The ruling follows a compliant by the Australian Securities and Investments Commission that alleged that six of the advisory firm’s representatives were involved in inappropriate practices. Dixon Advisory was also ordered to pay ASIC’s legal costs of $800,000.

Risky investments in New York real estate

ASIC Deputy Chair Sarah Court said: “Licensees need to ensure their representatives are taking into account their clients’ specific needs and circumstances. Advice that fails to reflect client circumstances − or advice models that lead to one-size-fits-all outcomes – are less likely to meet best interest duty obligations and can expose clients to a risk of capital loss.”

According to the court, on 53 occasions between October 2015 and May 2019, Dixon Advisory was the responsible licensee of six representatives who did not act in the best interests of eight clients when they advised these clients to acquire, roll-over or retain interests in the US Masters Residential Property Fund (URF) and URF-related products.

The URF is an ASX-listed property fund established in 2011 to give investors exposure to the US residential property market, by investing in residential property in the New York metropolitan area. The URF was established by Dixon Advisory.

Dixon Advisory representatives did not conduct a reasonable investigation of the clients’ circumstances before providing the advice, in some cases resulting in the client’s self-managed superannuation fund being insufficiently diversified and exposed to risk of capital loss.
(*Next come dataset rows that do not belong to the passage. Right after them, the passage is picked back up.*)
{"compound": "ordered ScGa0.5Al1.5", "space_group": "R-3m", "method": "MACE-MPA-0 (machine-learned potential)", "shear modulus (VRH average) [GPa]": 65.85, "E_Hill [GPa]": 161.1, "elastic tensor component C11 [GPa]": 181.1, "elastic tensor component C12 [GPa]": 50.67, "elastic tensor component C13 [GPa]": 55.34, "elastic tensor component C33 [GPa]": 189.9}
{"compound": "ordered AgIn1.5Al1.5", "space_group": "R32", "method": "PBEsol", "theoretical band gap [eV]": 0.00}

Formula & Symmetry & Theory & Volume per atom [Å³ per atom] \\
\hline
LaYC2As & P4/mmm & r2SCAN & 20.3 \\
RbCuS4 & C2/c & r2SCAN & 25.2 \\
Cu2CdGe5S12 & I-4, No. 82 & r2SCAN & 21.8 \\
LiLuF4 & I41/a, No. 88 & r2SCAN & 11.4 \\
Fe3Sb & Pm-3n, No. 223 & r2SCAN & 14.0 \\
La4Bi2MgO4 & Cmce & r2SCAN & 21.3 \\
Ca8Pt & Fm-3m & r2SCAN & 39.5 \\
Cs6RhPd23Te12 & Immm, No. 71 & r2SCAN & 25.7 \\
LiCu2Te2 & Pmma & r2SCAN & 21.6 \\
Cr3Nb9S16 & P21 & r2SCAN & 17.6 \\
LaAlBr6 & P-1, No. 2 & r2SCAN & 39.1 \\
Pb2ZrO4 & P42/mbc, No. 135 & r2SCAN & 18.3 \\
CuMg14AlO16 & Pmmm & r2SCAN & 9.3 \\
Rh3GaSb & Pnma, No. 62 & r2SCAN & 16.2 \\
V3(PO4)2 & P21/c, No. 14 & HSE06 & 13.0 \\
KTi2OTe2 & P4/mmm, No. 123 & r²SCAN+rVV10 & 23.2 \\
DFT results

At the PET-OMat-S (machine-learned potential) level, cubic dimagnesium plumbide (Mg2Pb) in No. 225 (remark: without LO-TO splitting) shows a highest phonon wavenumber at q = 0 (without LO–TO splitting) of 194 cm^-1.
At the GGA-PBEsol level, trigonal lithium calcium orthosilicate (Li2CaSiO4) in No. 152 shows a hole effective mass (harmonic mean over directions) of 3.876 m₀.
At the r2SCAN+D3(BJ) level, orthorhombic Cd1 S1 Se4 in No. 31 (uniaxially strained by +0.8% along [100]) shows a hole effective mass (harmonic mean over directions) of 0.538 m₀, a strain energy of 0.272 meV atom⁻¹ and a σ (uniaxial, tension positive) of 0.386 GPa.
According to GGA-PBEsol, orthorhombic Hf1 Nb1 Si4 Ta2 in No. 25 has a V/N of 16.0 Å³ per atom.
According to SevenNet-0 (machine-learned potential), cubic Co2 Ge1 Mn1 in No. 225 has a lowest ω_opt(Γ) (< 0 if imaginary) of 86.60 cm^-1.
At the PET-MAD-S 1.6 (machine-learned potential) level, W8SiCN6 in Fmm2 (-3% uniaxial strain along [100]) shows a strain energy of 13.49 meV atom⁻¹ and a σ (uniaxial, tension positive) of -13.55 GPa.
According to HSEsol, BaTiO3 in Amm2 (+2% uniaxial strain along [010]) has a theoretical energy gap of 3.92 eV. Experimentally, unstrained BaTiO3 (tetragonal, P4mm) has a band gap of 3.3 eV.
According to MACE-MPA-0 (machine-learned potential), rhombohedral sodium acid fluoride (NaHF2) in No. 166 (uniaxially strained by -2.4% along [0001]) has a V/N of 12.6 Å³ per atom. In experiments on unstrained NaHF2 (R-3m), the volume is 11.98 Å³/atom (diffraction).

According to HSE06, corrected for spin-orbit coupling, O11 Pb2 Se2 V2 (P-1, #2) has a calculated smallest direct gap of 3.84 eV. According to r2SCANh, inverse spinel NFO (Imma, #74) has a mean atomic volume of 10 Å³ per atom. At the r2SCAN meta-GGA level, B20 Eu9 Mg1 O41 S2 (P63/m, #176) shows an a of 8.271 Å and a cell parameter along the c axis of 25.019 Å. When Tb3Fe5O12 (Ia-3d) is measured, the volume is 12.02 Å³/atom (diffraction). According to PBE0, Tb3Fe5O12 garnet has a mean atomic volume of 12 Å³ per atom. According to HSE06 hybrid DFT, Ti4O7 (P-1) (on the r2SCAN+U structure) has a calculated smallest direct gap of 1.25 eV. At the PBE+D3 level, Ba3 O13 V4 (C2/c, #15) shows an ion-clamped dielectric constant of 3.51. Experiment gives PbFe12O19 (P63/mmc) a volume of 10.44 Å³/atom (diffraction). At the RPBE level, lead hexaferrite (P63/mmc, #194) shows a mean atomic volume of 11 Å³ per atom. In the lab, EuS (Fm-3m) shows a band gap of 1.65 eV (bulk). At the DFT (PBE) level, rock-salt europium(II) sulfide shows a calculated E_g of 0.0 eV. As measured, EuWO4 (I41/a) has an electronic permittivity of 3.24 (scheelite type). At the HSE06 hybrid DFT level, scheelite-type europium(II) tungstate shows an ion-clamped dielectric constant of 3.70. At the r2SCANh level, gadolinium arsenide (Fm-3m, #225) shows a m_spin(Gd) of 7.06 Bohr magnetons. When SbI3 (R-3) is measured, a = 7.47 Å (hR8). According to AM05, rhombohedral antimony triiodide (remark: it relaxed far from the starting structure) has an a of 7.601 Å and a cell parameter along the c axis of 36.541 Å. Experimentally, AlH3 (Pnnm) has a volume of 9.52 Å³/atom (293 K, diffraction). At the HSE06 hybrid DFT level, alpha-alane (AlH3) shows a mean atomic volume of 8 Å³ per atom. In experiments on Ca(OH)2 (P-3m1), the shear modulus is 21.2 GPa (single crystal, Brillouin scattering), the Young's modulus is 51.4 GPa (single crystal, Brillouin scattering), the Poisson's ratio is 0.23 (single crystal, Brillouin scattering), the C11 is 99.28 GPa (portlandite), the C12 is 32 GPa (portlandite, single crystal, Brillouin spectroscopy) and the C13 is 8.4 GPa (single crystal, Brillouin scattering). According to BEEF-vdW, slaked lime (P-3m1, #164) has an aggregate shear modulus of 16.9 GPa, an E (polycrystalline average) of 40.9 GPa, an isotropic Poisson's ratio of 0.213, an elastic stiffness coefficient c11 of 91.1 GPa, an elastic stiffness coefficient c12 of 25.9 GPa and an elastic stiffness coefficient c13 of 4.8 GPa. Experiment gives PdTe2 (P-3m1) a = 4.03, c = 5.12 Å. At the DFT (PBEsol) level, palladium ditelluride (P-3m1, #164) shows an a of 4.043 Å and a cell parameter along the c axis of 5.058 Å. According to QSGW, Ag1 Cs2 S4 V1 (Fddd, #70) (cell and ions relaxed in r2SCAN+rVV10) has a calculated smallest direct gap of 3.26 eV. Measurements on Mo3Ga (Pm-3n) find a volume of 15.05 Å³/atom (35 K, diffraction). According to r2SCAN+D4, A15 Mo3Ga has a mean atomic volume of 15 Å³ per atom. At the r2SCAN meta-GGA level, K2EuGeSe5 (P21/c) shows a total magnetic moment per atom of 0.8 μB/atom. Experiment gives ZrSi (Pnma) a formation enthalpy of -37 kcal/mol (FeB type, 298 K). According to DFT (PBE), alpha-zirconium monosilicide (Pnma, #62) has a ΔH_f of -0.9 eV atom⁻¹. At the vdW-DF2 level, BSb (F-43m) shows a mean atomic volume of 20 Å³ per atom. At the DFT-LDA level, Fe1 O4 V2 (Fd-3m, #227) shows a ΔH_f of -2.1 eV atom⁻¹. At the revPBE+D3 level, B20 CoSi (P213) shows a m_spin(Co) of 0.00 Bohr magnetons. At the OFR2 level, Td-tungsten telluride shows a mean atomic volume of 26 Å³ per atom. Experimentally, Ba3GeS5 (Pnma) has a volume of 27.49 Å³/atom (296 K, diffraction). At the r2SCAN+rVV10 level, Ba3GeS5 (Pnma) shows a mean atomic volume of 27 Å³ per atom. At the r2SCAN meta-GGA level, TlTaS3 (Pnma) shows a ΔH_f of -1.0 eV atom⁻¹.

First-principles data

LDA predicts that a bilayer of MoSSe (S-Mo-Se from the bottom) in AbA AcA stacking (site letters run upward through the stack, cations lowercase and anions uppercase) (remark: not checked against measurements) has an energy relative to AbA BaB stacking of 72.66 meV per unit cell, a vertical distance between the nearest atomic planes of adjacent layers of 3.667 Å and a potential step ΔV (upper minus lower vacuum) of 1371.1 mV.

KHTa2O6 (space group R3) was studied in PBE, where its computed band-gap energy equals 3.76 eV.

{"compound": "LaNi2Ga5", "space_group": "Immm", "system": "(103) surface", "method": "RPBE", "remark": "on (103), next to Ni", "DFT-RPBE H2 dissociation barrier starting from the gas-phase molecule [eV]": 0.18, "RPBE energy barrier for H2 dissociation from the molecularly adsorbed state [eV]": 0.31, "ETS for H2 dissociation in RPBE [eV]": 0.18}
{"compound": "Na2O", "space_group": "Fm-3m", "system": "(111) surface", "method": "the study of a molecule's splitting in DFT (RPBE, on a path from the gas that only a learned potential relaxed)", "remark": "on (111)", "DFT-RPBE H2 dissociation barrier starting from the gas-phase molecule [eV]": 0.00}
{"compound": "ordered Ge0.75Si0.25Te", "space_group": "Pmn21", "system": "(210) surface", "method": "RPBE", "remark": "on (210), next to Ge and Si", "DFT-RPBE H2 dissociation barrier starting from the gas-phase molecule [eV]": 0.798, "ETS for H2 dissociation in RPBE [eV]": 0.80}
{"compound": "Co3AlSi5", "space_group": "C2/c", "system": "(11-2) surface", "method": "RPBE", "remark": "on (11−2), next to Al and Co", "DFT-RPBE H2 dissociation barrier starting from the gas-phase molecule [eV]": 0.44, "ETS for H2 dissociation in RPBE [eV]": 0.44, "final-state energy EFS for H2 dissociation (adjacent fragments, RPBE) [eV]": -0.34}
{"compound": "Ac2Ni2Cl", "space_group": "R-3m", "system": "(0001) surface", "method": "RPBE", "remark": "on the Ac side of (0001), next to Ac", "DFT-RPBE H2 dissociation barrier starting from the gas-phase molecule [eV]": 0.30, "ETS for H2 dissociation in RPBE [eV]": 0.30, "final-state energy EFS for H2 dissociation (adjacent fragments, RPBE) [eV]": -0.74}
{"compound": "Pd6Ag3Sb", "space_group": "C2/m", "system": "(311) surface", "method": "RPBE", "remark": "on (311), next to Pd", "DFT-RPBE H2 dissociation barrier starting from the gas-phase molecule [eV]": 0.09, "ETS for H2 dissociation in RPBE [eV]": 0.09, "final-state energy EFS for H2 dissociation (adjacent fragments, RPBE) [eV]": -0.52}
{"compound": "L1₁-ordered PtCu", "system": "(01-12) surface", "method": "RPBE", "remark": "on (01−12), nearest to Pt", "DFT-RPBE H2 dissociation barrier starting from the gas-phase molecule [eV]": 0.11, "ETS for H2 dissociation in RPBE [eV]": 0.11}
{"compound": "Li3Pb", "space_group": "Fm-3m", "system": "(111) surface", "method": "RPBE", "remark": "on (111), next to Li and Pb", "DFT-RPBE H2 dissociation barrier starting from the gas-phase molecule [eV]": 0.77, "ETS for H2 dissociation in RPBE [eV]": 0.77, "final-state energy EFS for H2 dissociation (adjacent fragments, RPBE) [eV]": 0.15}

orthorhombic AgMg2AlSe4 (Pmn2_1) | r2SCAN+rVV10 | compression modulus: 55 GPa
orthorhombic silicon nitride imide (Cmc2_1) | derived from diffusion Monte Carlo on cohesion (with LDA's fixed nodes) and from the RPA on formation and cohesion (on r2SCAN's orbitals) | cohesive-energy deficit in the random-phase approximation (RPA): 0.22 eV per atom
{"formula": "Sn-doped rutile TiO2 (1 Sn replacing Ti in 8 formula units)", "case": "(001) film at +2% biaxial strain, space group P1, the ideal rutile cell's axes a ≤ b, single domain at 0 K and fixed strain", "xc": "r2SCAN+rVV10 with PBEsol's Born charges and ε∞", "remark": "this method missed its lab check; functionals disagree on whether it's polar; the cell is polar, so this may be a frozen ferroelectric's response; r2SCAN+rVV10 missed a lab check of how strain shifts anatase's soft mode; undoped rutile TiO2 comes out much too soft", "out-of-plane induced polarization at 1 MV/cm (softer sense) [μC/cm²]": 15.27, "out-of-plane Wst at 1 MV/cm (softer field polarity) [J/cm³]": 6.30}
{"formula": "displacement of 3 H2O from [Hg(H2O)6]²⁺(aq) by C6H4N3⁻(aq) to form [Hg(C6H5N3)(OH)(H2O)2]⁺(aq)", "case": "ligand, in any protonation state: benzotriazole", "xc": "PBE0-D3(BJ)/SMD//B3LYP-D4 with no outer waters", "remark": "the same calculation in ωB97M-V/SMD missed its lab check; the method's mean absolute error on like measurements is 8.8 log units", "log K for binding at 25 °C": 20.7}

Calculations on SrAgScSe3 [P21/m] with r²SCAN yield a bulk modulus K of 50 GPa. Calculations on LaFeNi$_2$ [P6$_3$/mmc] with r²SCAN yield a CIELAB lightness L* of 80, an a* of -4, a CIELAB b* (+ yellow, − blue) of 3 and a colour coordinate C* (CIELAB) of 5.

Task: estimate the PET-OMAD-S (machine-learned potential) result for RbTlSn2Cl6 (R3).
Answer: bulk modulus K 12 GPa

Q: What does PET-OMat-S (machine-learned potential) give for trigonal Cd₂HgZn₃Te₆ (P3m1, #156)?
A: The bulk modulus K is 37 GPa.

Task: estimate the PET-MAD-S 1.6 (machine-learned potential) result for rhombohedral Mg₃TiRh₄ (R3̄m, #166).
Answer: bulk modulus K 139 GPa

Task: estimate the MACE-MPA-0 (machine-learned potential) result for tetragonal Sc₄HfZrIn₂ (I4/mmm, #139).
Answer: bulk modulus K 75 GPa

Q: What does PET-OMat-S (machine-learned potential) give for rhombohedral Nb₃WNi₂Al₆ (R3m, #160)?
A: The bulk modulus K is 158 GPa.

Q: What does GGA-PBEsol give for trigonal BaTiWO₆ (P312, #149)?
A: The bulk modulus K is 96 GPa.

Q: What does GGA-PBEsol give for tetragonal Ta₂Ni₄Al₃Ga₃ (I4/mmm, #139)?
A: The bulk modulus K is 175 GPa.

Task: estimate the GGA-PBEsol result for B19 VPt (Pmma).
Answer: bulk modulus K 268 GPa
| Crystal | System | Theory | Remark | Result |
|---|---|---|---|---|
| low-density non-crystalline InGaZnO₄ (mass density 5.24 g/cm³) | O atom (bonded to 1 In and 2 Ga; 2.79 Å from the defect) at an O vacancy holding two H (charge +2; as one H on metal and a hydroxyl; the missing O was bonded to 2 In and 1 Ga; nearest metals Ga at 1.8 Å, In at 2.3 Å, In at 2.4 Å, Ga at 3.2 Å and In at 3.4 Å) | LAK on r2SCAN geometries | such values missed their lab check; a learned potential made the glass | ¹⁷O C_Q 4.70 MHz |
| amorphous In-Ga-Zn-O (In:Ga:Zn = 2:2:1) | O atom (bonded to 1 In and 2 Ga at 1.83 to 2.29 Å), defect-free, melt-quenched sample 8 | HSE06 on r2SCAN geometries | such values missed their lab check; a learned potential made the glass | ¹⁷O C_Q 5.50 MHz |
| amorphous In-Ga-Zn oxide (In:Ga:Zn = 10:1:1) | O atom (bonded to 2 In and 1 Zn; 2.84 Å from the defect) at interstitial H (charge -1; as H on metal; nearest metals In at 1.8 Å, In at 1.9 Å, Ga at 3.1 Å, Ga at 3.3 Å and In at 3.3 Å) | LAK on r2SCAN geometries | such values missed their lab check; a learned potential made the glass; usually not the lowest form at this charge; includes a lasting rearrangement of the glass | ¹⁷O C_Q 4.90 MHz |
| amorphous ternary oxide containing indium and gallium in a mole ratio of 1 to 2 | O atom (bonded to 1 In and 2 Ga at 1.83 to 2.14 Å), defect-free, melt-quenched sample 2 | HSE06 on r2SCAN geometries | such values missed their lab check; a learned potential made the glass | ¹⁷O C_Q 5.55 MHz |
| amorphous In-Ga-Zn-O (In:Ga:Zn = 1:1:2) | O atom (bonded to 1 In and 3 Zn; 3.54 Å from the defect) at an O vacancy (charge +2; the missing O was bonded to 1 In, 1 Ga and 2 Zn; nearest metals Zn at 2.4 Å, In at 2.4 Å, Zn at 2.6 Å, Ga at 2.8 Å and Ga at 3.6 Å) | r²SCAN | such values missed their lab check; a learned potential made the glass; includes a lasting rearrangement of the glass | ¹⁷O C_Q 3.34 MHz; η (EFG) 0.74 |
| amorphous ternary oxide containing indium and gallium in a mole ratio of 2 to 1 | O atom (bonded to 4 In; 3.03 Å from the defect) at an O vacancy (charge 0; the missing O was bonded to 3 In and 1 Ga; nearest metals In at 1.7 Å, In at 2.0 Å, Ga at 2.2 Å, In at 2.7 Å and Ga at 3.3 Å) | LAK on r2SCAN geometries | such values missed their lab check; a learned potential made the glass; includes a lasting rearrangement of the glass | ¹⁷O C_Q 1.01 MHz |
| amorphous ternary oxide containing indium and zinc in a mole ratio of 1 to 3 | O atom (bonded to 3 In and 1 Zn; 3.77 Å from the defect) at an O vacancy holding one H (charge -1; as H on metal; the missing O was bonded to 3 In and 1 Zn; nearest metals In at 1.7 Å, Zn at 2.0 Å, Zn at 2.2 Å, Zn at 2.7 Å and Zn at 3.0 Å) | LAK on r2SCAN geometries | such values missed their lab check; a learned potential made the glass; it may ionize in a larger cell; metals trap two of the electrons, and in HSE06 such forms are almost never as stable as charge +1; the sign means little, as η is near 1 | ¹⁷O C_Q -3.68 MHz |
| amorphous In-Ga-Zn-O (In:Ga:Zn = 5:1:6) | O atom (bonded to 4 In at 2.13 to 2.23 Å), defect-free, melt-quenched sample 1 | HSE06 on r2SCAN geometries | such values missed their lab check; a learned potential made the glass | ¹⁷O C_Q 2.22 MHz |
PET-OMat-S (machine-learned potential) gives AuW [Pm-3m] an alloy formation energy referenced to the Im-3m phases of tungsten and gold of 797.7 meV/atom.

Compound	Case	Method	Remark	Result
amorphous Si3N4 with 4.3×10¹⁴ cm⁻² NH2 and 4.3×10¹⁴ cm⁻² NH	HfCl4 adsorbed on a full inhibitor layer of acetylacetone (enol) (bound by Hacac + NH2* → C5H7O2* + NH3; 3.4 per nm²), 1.16 nm² cell, gas at 10 Pa	transition-state theory on optB88-vdW//r2SCAN+rVV10	not checked against measurements; one patch of a glass that a learned potential made; the slab has a lower form; with estimated vibrations	log10 of the equilibrium fractional coverage by the intact molecule at 250 °C, ignoring reactions -0.9
amorphous SiO2 with 4.1 OH groups per square nanometer	reaction O-H* + SiMe2(NMe2)2 → O-SiMe2(NMe2)* + HNMe2 (first ligand exchange), 1.45 nm² cell	HSE06-D3(BJ)//r2SCAN+rVV10	not checked against measurements; one patch of a glass that a learned potential made; other bonds change too	E_rxn (separated products vs. separated reactants) -0.95 eV; reaction energy from separated reactants to adsorbed products, before desorption -1.74 eV; energy needed to release the adsorbed product into the gas phase 0.80 eV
Simulation summary

[DFT (LDA)] ZrSeTe (P6₃mc): formation energy = -1.0 eV atom⁻¹
[DFT (LDA)] AlB3P4 (P-43m), +3% uniaxial strain along [111]: calculated E_gap = 0.6 eV
[DFT-PBEsol] GaInAs₂ (R3m), constrained to the InGaP₂ lattice (remark: without LO-TO splitting): maximum zone-center phonon frequency (no LO-TO splitting) = 285 cm⁻¹
[r²SCAN+SOC] HfTa2Nb2C5 (P-1), C2/m order (remark: doubtful: it includes the strain energy of another functional's geometry): energy relative to the Cm ordering = 0.132 meV per atom
[PET-OMat-S+D3(BJ) (machine-learned potential)] InGa3Te2Se2 (P3m1): C44 = 11.01 GPa, Poisson's ratio (Hill) = 0.251
[DFT-PBE] Al₂Mo (Fm3̄m) (remark: doubtful): largest on-site spin moment = 1.089 Bohr magnetons
[DFT (LDA)] CoZrSi₄ (Amm2): average DOS within approximately ±0.2 eV of the Fermi level = 0.544 states/eV per atom
[r²SCAN+D3(BJ)] Bi₃Sb₃Se₄S₂ (P3m1), under 1.5 GPa pressure: a = 4.072 Å, c = 22.50 Å, D_calc = 7.051 g/cc, average nearest-neighbor distance ⟨dNN⟩ = 2.826 Å, minimum first-shell distance around Se = 2.806 Å, longest Se bond length in the first coordination shell = 3.057 Å
[DFT-r2SCAN] IrAl2 (P4/mmm) (remark: without LO-TO splitting): maximum zone-center phonon frequency (no LO-TO splitting) = 380 cm⁻¹
[DFT-PBEsol] Ti₂CaBaO₆ (Fm3̄m), constrained to the BaSrTi₂O₆ lattice: G_VRH = 109.6 GPa, E_VRH = 271.1 GPa, C11 = 314.2 GPa, C12 = 100.3 GPa, C44 = 111.4 GPa
[PBE+U] GaMn₃Li₄O₈ (C2): magnetic moment per atom = 0.2 μB per atom
[DFT (LDA)] antifluorite potassium selenide: effective mass of electrons = 0.30 m_0
[DFT-PBE] Si₂GeSn (Pm), (010) biaxial strain, ε = +3%: longest Si bond length in the first coordination shell = 2.722 Å, strain perpendicular to the (010) plane = -1.501 %
[MACE-MPA-0 (machine-learned potential)] Pd₂PtCoSi₄ (Pm), +0.75% strain applied along the [001] axis: energy relative to the unstrained structure = 0.348 meV per atom, uniaxial tensile stress (negative in compression) = 1.062 GPa
[DFT-r2SCAN] Sn₈AuCu (C222): average volume per atom = 25 Å^3/atom
[DFT-PBEsol] antimony selenide, freestanding sheet: calculated E_gap = 0.5 eV
[DFT-PBE] Sr₃Ba₃Cs₂ (R3m), +2% strain applied along the [0001] axis: average DOS within approximately ±0.2 eV of the Fermi level = 1.659 states/eV per atom, energy relative to the unstrained structure = 1.085 meV per atom, uniaxial tensile stress (negative in compression) = 0.308 GPa
[DFT-PBEsol] SnSi₂O₆ (C222): formation energy = -2.3 eV atom⁻¹
[DFT-PBEsol] WAs (P63mc): average DOS within approximately ±0.2 eV of the Fermi level = 0.969 states/eV per atom
[DFT-r2SCAN] MoNbTaP₃ (P3m1): calculated E_gap = 0.0 eV
[PBEsol+D3] Cd₂SeSO₈ (Pm), +2% biaxial strain in (001), no Poisson relaxation: calculated E_gap = 1.9 eV
[EAM (force field)] Mo₃Ta (Pm3̄m): frequency of the lowest Γ-point optical mode (negative values denote imaginary frequencies) = 122.7 cm⁻¹
[DFT-PBEsol] tetragonal WSi2 (I4/mmm): average DOS within approximately ±0.2 eV of the Fermi level = 0.089 states/eV per atom
[DFT-PBE] AlNi₇La₂Ge₂ (P2/m): a = 5.167 Å, lattice constant b = 4.051 Å, c = 8.797 Å, ∠(a, c) of the conventional cell = 91.10 °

Computed values

| crystal | symmetry | case | method | result |
|---|---|---|---|---|
| MgZn4S5 | R3m | -1.5% biaxial strain in the (0001) plane | PBE | a-axis lattice constant 3.824 angstrom; unit-cell edge length c 48.11 angstrom; mass per unit volume 3.647 g cm⁻³; mean nearest-neighbour distance 2.355 angstrom; minimum first-shell coordination distance d_min of S 2.349 angstrom; longest S–X distance (X = first-shell neighbor) 2.469 angstrom |
| rhombohedral C2 Nb1 Zr1 | R-3m | -1.5% [0001] uniaxial strain | PBE | a-axis lattice constant 3.247 angstrom; unit-cell edge length c 15.68 angstrom; mass per unit volume 7.243 g cm⁻³; mean nearest-neighbour distance 2.269 angstrom; minimum first-shell coordination distance d_min of C 2.252 angstrom; longest C–X distance (X = first-shell neighbor) 2.320 angstrom |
First-principles data

At the DFT (r2SCAN) level, tetragonal Mg2Cd3Se2Te3(100) surface in I-4m2 (8.9-Å-thick slab) shows an electron affinity of 3.8 eV.

At the optB88-vdW level, Ba3Sr2Pd in Immm shows a density of states within about 0.4 eV of the Fermi level of 0.973 states/eV per atom, a shear modulus (Hill average) of 7.54 GPa, a Young's modulus (Hill average) of 18.88 GPa and a Poisson's ratio (Hill average) of 0.252.

At the r2SCAN+D3(BJ)+SOC level, monoclinic Hf3ZrPd4Ge4 in Pm shows a formation energy of -0.9 eV per atom.

At the optB86b-vdW+U level, monoclinic HCrO2 in Cc shows a largest spin moment on one atom of 2.966 μB.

Computed values

H_i in a stack of amorphous SiO₂ between Mo(110) electrodes at 1.8 excess O per square nanometre, 4.9 Å from the outer electrode plane, interface 1, amorphous SiO₂ region, 8.9×10¹³ per cm² by r²SCAN (remark: one site in one model; includes a wider rearrangement of the stack; only one void was searched; not checked against measurements) → ΔEf at the gate-electrode Fermi level, H₂ molecules as reference -1.31 eV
First-principles data

CoGa₂ in Fddd; r2SCAN; V/N: 14.0 Å^3/atom
Y₂Ru₂Si in Immm; r2SCAN; V/N: 19.6 Å^3/atom
Nb4CoSi in P4/mcc; PBEsol; V/N: 15.6 Å^3/atom
CsSmZnTe₃ in Cmcm; HSE06; V/N: 38.2 Å^3/atom; vs measured: volume = 36.31 Å³/atom (153 K, diffraction)
Hf4O in P2/m; r²SCAN+rVV10; V/N: 18.1 Å^3/atom
NaMnAsO₄ in Pnma; r²SCAN+rVV10; V/N: 12.5 Å^3/atom; vs measured: volume = 12.76 Å³/atom (diffraction)
In₃₂O₄₇Se in C2; r²SCANh; V/N: 12.8 Å^3/atom
La4GeAsTe2 in P2/m; r²SCAN+rVV10; V/N: 32.0 Å^3/atom
CdIn₄Sb₄Se in Cm; r2SCAN; V/N: 34.0 Å^3/atom
LiZrCu₄ in F4̄3m; r2SCAN; V/N: 13.8 Å^3/atom
Ir₄Zn₃Si in Im3̄m; r2SCAN; V/N: 13.3 Å^3/atom
La₃₆TaW₅O₇₂ in P1̄; r2SCAN; V/N: 16.0 Å^3/atom
Ac₂Ge₂Te in R3̄m; r²SCAN+rVV10; V/N: 30.6 Å^3/atom
V₆FeAl in Pm3̄; r2SCAN; V/N: 13.0 Å^3/atom
La₇LuAg₈O₁₆ in R3̄m; B3LYP; V/N: 19.6 Å^3/atom
Sr₁₆Nb₇AsO₂₄N₈ in Amm2; r2SCAN; V/N: 14.6 Å^3/atom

“There is no evidence that the (Dixon Advisory) representatives conducted the necessary reasonable investigations into the recommended financial products or any alternative financial products, nor is there evidence that they considered the personal circumstances of the clients”, said Justice McEvoy. “The contraventions were not the result of isolated or unauthorised conduct of the representatives. Six representatives committed the contraventions over a period spanning some three and a half years.”

Former clients of Dixon Advisory may be eligible for compensation under a potential future Compensation Scheme of Last Resort (CSLR) but will need to take action as soon as possible (22-205MR).

Former clients who believe they have suffered loss as a result of the misconduct of Dixon Advisory and/or their former Dixon Advisory financial adviser should make a complaint to the Australian Financial Complaints Authority (AFCA). Lodging a complaint with AFCA is a necessary step for clients to preserve their possible eligibility under a potential future CSLR.